**Work item:** Lines below that include "held" are the answer; copy each one.

•••

Relaxed structures: Ir2RhNiAl4

Biaxial strain was applied to Ir2RhNiAl4 in the (001) plane. Positive strain is tensile. The atoms and the rest of the lattice relaxed, so that the only stress is the imposed one.

Ir2RhNiAl4 (P4mm), +0.75% biaxial strain in the (001) plane, relaxed in PBE (VASP):
{"group": "P4mm", "cell": {"a": 3.007, "c": 11.794}, "sites": [["Al", "1b", 0.5, 0.5, 0.1308], ["Al", "1b", 0.5, 0.5, 0.3835], ["Al", "1b", 0.5, 0.5, 0.6141], ["Al", "1b", 0.5, 0.5, 0.8719], ["Ir", "1a", 0, 0, 0.0008], ["Ir", "1a", 0, 0, 0.7431], ["Ni", "1a", 0, 0, 0.4992], ["Rh", "1a", 0, 0, 0.2566]]}

Ir2RhNiAl4 (P4mm), +1.5% biaxial strain in the (001) plane, relaxed in PBE (VASP):
{"group": "P4mm", "cell": {"a": 3.03, "c": 11.688}, "sites": [["Al", "1b", 0.5, 0.5, 0.131], ["Al", "1b", 0.5, 0.5, 0.3832], ["Al", "1b", 0.5, 0.5, 0.6142], ["Al", "1b", 0.5, 0.5, 0.8718], ["Ir", "1a", 0, 0, 0.0008], ["Ir", "1a", 0, 0, 0.7426], ["Ni", "1a", 0, 0, 0.4993], ["Rh", "1a", 0, 0, 0.257]]}

Ir2RhNiAl4 (P4mm), +2.25% biaxial strain in the (001) plane, relaxed in PBE (VASP):
{"group": "P4mm", "cell": {"a": 3.052, "c": 11.612}, "sites": [["Al", "1b", 0.5, 0.5, 0.1311], ["Al", "1b", 0.5, 0.5, 0.3828], ["Al", "1b", 0.5, 0.5, 0.6145], ["Al", "1b", 0.5, 0.5, 0.8718], ["Ir", "1a", 0, 0, 0.0008], ["Ir", "1a", 0, 0, 0.7425], ["Ni", "1a", 0, 0, 0.4994], ["Rh", "1a", 0, 0, 0.2572]]}

Ir2RhNiAl4 (P4mm), +2.25% biaxial strain in the (001) plane, other dimensions held, relaxed in PBE (VASP):
{"group": "P4mm", "cell": {"a": 3.052, "c": 11.932}, "sites": [["Al", "1b", 0.5, 0.5, 0.1302], ["Al", "1b", 0.5, 0.5, 0.3829], ["Al", "1b", 0.5, 0.5, 0.6151], ["Al", "1b", 0.5, 0.5, 0.872], ["Ir", "1a", 0, 0, 0.0006], ["Ir", "1a", 0, 0, 0.7435], ["Ni", "1a", 0, 0, 0.4995], ["Rh", "1a", 0, 0, 0.2562]]}

Relaxed structures: LiAgCl2

In LiAgCl2, every Ag atom was replaced by Cu, In or Au. Each began in the structure of LiAgCl2, and the atoms and the lattice relaxed within its symmetry.

LiAgCl2 (P4/mmm), unstable to distortion according to a learned potential, relaxed in PBEsol (VASP):
{"group": "P4/mmm", "cell": {"a": 3.269, "c": 6.63}, "sites": [["Ag", "1a", 0, 0, 0], ["Cl", "2h", 0.5, 0.5, 0.26], ["Li", "1b", 0, 0, 0.5]]}

LiInCl2 (P4/mmm), held on the lattice of LiAgCl2, relaxed in PBEsol (VASP):
{"group": "P4/mmm", "cell": {"a": 3.269, "c": 6.63}, "sites": [["Cl", "2h", 0.5, 0.5, 0.2856], ["In", "1a", 0, 0, 0], ["Li", "1b", 0, 0, 0.5]]}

•••

**Answer space:**
Ir2RhNiAl4 (P4mm), +2.25% biaxial strain in the (001) plane, other dimensions held, relaxed in PBE (VASP):
LiInCl2 (P4/mmm), held on the lattice of LiAgCl2, relaxed in PBEsol (VASP):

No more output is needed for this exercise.